Livelihood Diversification and Household Vulnerability to Climate Shocks in Rural Kenya
Keywords:Agro-Ecological Zones, Correlation Analysis, Resilience, Risk Management, Vulnerability
This study tests the hypothesis that livelihood diversification mitigates vulnerability to climate shocks among rural households in Kenya. The study is based on two waves of nationally-representative household survey data collected in 2005/06 and 2015/16. A measure of livelihood diversification in the sampled households was computed using Simpson Diversity Index. Comparison of means and correlation analysis was used to test the study’s hypothesis on a sample of 8,483 and 12,217 rural households in 2005/06 and 2015/16 respectively.

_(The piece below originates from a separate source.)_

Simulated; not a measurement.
{"formula": "K2NbBr4Cl2", "space_group": "C2/m", "property": "refractive index and optical absorption", "method": {"name": "r²SCAN+rVV10 by independent particles, moved to HSE06's gap, without excitons, local fields, phonons or spin–orbit coupling", "program": "dft", "known_error": "We have no test on magnets, and in our tests on 54 other crystals with direct gaps over 1.2 eV, it missed the refractive index measured below the gap by 3% on average."}, "notes": ["The onsets share the error of HSE06's gap. In our one test on a magnet of a 4d or 5d metal HSE06's gap was about 2 eV wider than the measured one, and in 44 magnetic insulators of 3d metals it missed by 0.7 eV on average.", "The remaining notes are on the crystal's structure and ground state.", "Without a U, the gap in r²SCAN+rVV10 of a compound with moments on an open d shell can be several times too narrow.", "r²SCAN+rVV10 can choose the wrong magnetic order, or give one to a crystal that really has none."], "caution": "Some of these results are doubtful; see the notes after them.", "structure": {"cell": {"a": 12.067, "b": 7.49, "c": 7.571, "beta": 129.49}, "sites": [["K", "4i", 0.2495, 0, 0.7725], ["Nb", "2a", 0, 0, 0], ["Br", "8j", 0.032, 0.2446, 0.2735], ["Cl", "4i", 0.2508, 0, 0.2016]], "relaxed_in": "r²SCAN+rVV10", "starting_structure": "a calculated one, made by putting other elements into a structure from the Materials Project or the Crystallography Open Database and relaxing it with the learned potential PET-OMat"}, "values": {"refractive_index_at_long_wavelengths": 1.93, "electronic_permittivity": 3.73, "refractive_index_at_589_nm": 2.0, "refractive_index_at_589_nm_by_polarisation": {"at 35° from b": 1.99, "at 24° from a": 2.0, "at 39° from c": 2.02}, "birefringence_at_long_wavelengths": 0.014, "birefringence_at_589_nm": 0.031, "abbe_number": null, "onset_of_direct_absorption_at_1_per_μm_eV": 1.88, "onset_above_band_gap_eV": 0.22, "onset_of_direct_absorption_at_10_per_μm_eV": 3.02, "direct_absorption_at_589_nm_per_μm": 0.1, "efficiency_of_an_ideal_solar_cell_0.5_μm_thick_by_direct_absorption_percent": 7.8}, "ground_state": {"method": "r²SCAN+rVV10", "program": "dft", "energy_above_hull_meV_per_atom": 0, "magnetic_order": "antiferromagnetic"}, "notes_on_the_results": {"notes": ["Every transition is moved up by 1.10 eV, which makes the least direct gap 1.65 eV, as in HSE06. That is also its band gap.", "The transition across r²SCAN+rVV10's least direct gap is forbidden or nearly so: its Kane energy 2|p|²/m is under 0.01 eV. The first transition at that point whose mean Kane energy is 1 eV or more lies 2.07 eV higher.", "Some polarisation reaches 1 per μm at 1.84 eV, and each has done so by 2.98 eV. But they don't all reach it at once until 3.67 eV.", "Up to 9 eV, the mean ε₂, smoothed by 0.1 eV, has peaks of 0.59 at 3.0 eV, 3.1 at 4.3 eV and 3.8 at 6.5 eV.", "Light of 589 nm lies above the direct gap, so the index there is the real part of a complex one, which we haven't tested and which can change fast with the wavelength. The mean index rises by 0.0502 from 656 to 486 nm, for an Abbe number of 20.0, which doesn't count, since the crystal absorbs at or near those wavelengths.", "Sunlight (AM1.5G) offers 23.9 mA/cm² above the band gap of 1.65 eV, of which a film 500 nm thick on a mirror, with no reflection at its front, absorbs 6.4. With only the radiative loss of a perfect absorber with that gap, a film's efficiency would be 7.8%. That is as uncertain as the absorption near the edge.", "The shift exceeds the gap that it corrects, so the strength of the absorption near the edge is uncertain. Where that absorption is strong, the index is uncertain too, even at long wavelengths. In a magnet one shift for all transitions is crude, and those within an ion's own shell, which colour many such crystals, are missing."]}, "run_times": {"this_property": ["HSE06 single point with band energies (18 atoms, 18 k-points, bands at 8 k-points, spin-polarised): 34 s on 32 vCPUs (AMD EPYC).", "r²SCAN+rVV10 single point with independent-particle optics (18 atoms, 72 k-points, 36-point k-mesh for the optics, 176 bands, k·p interpolation between the k-points, spin-polarised): 90 s on 16 vCPUs (Intel Xeon).", "r²SCAN+rVV10 single point with independent-particle optics (18 atoms, 72 k-points, 1 k-point for the optics, 39 empty bands, spin-polarised): 73 s on 16 vCPUs (Intel Xeon).", "Together these used 62 vCPU-minutes."]}}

Consistent with the study’s hypothesis, results indicate lower mean values of livelihood diversification indices for rural households that reported loss in welfare due to climate shocks compared to those that reported no adverse effects in both 2005/06 and 2015/16. Correlation analysis results indicate an inverse relationship between livelihood diversification and vulnerability to climate shocks for all sampled households. Distinctive and nuanced differences in results were found when analysis was disaggregated along income classes and agro-ecological zones. Sensitivity analysis confirmed robustness of the results. Based on these results, it is recommended that rural households be supported to pursue a diverse portfolio of income generating activities and assets in order to build resilience against climate shocks.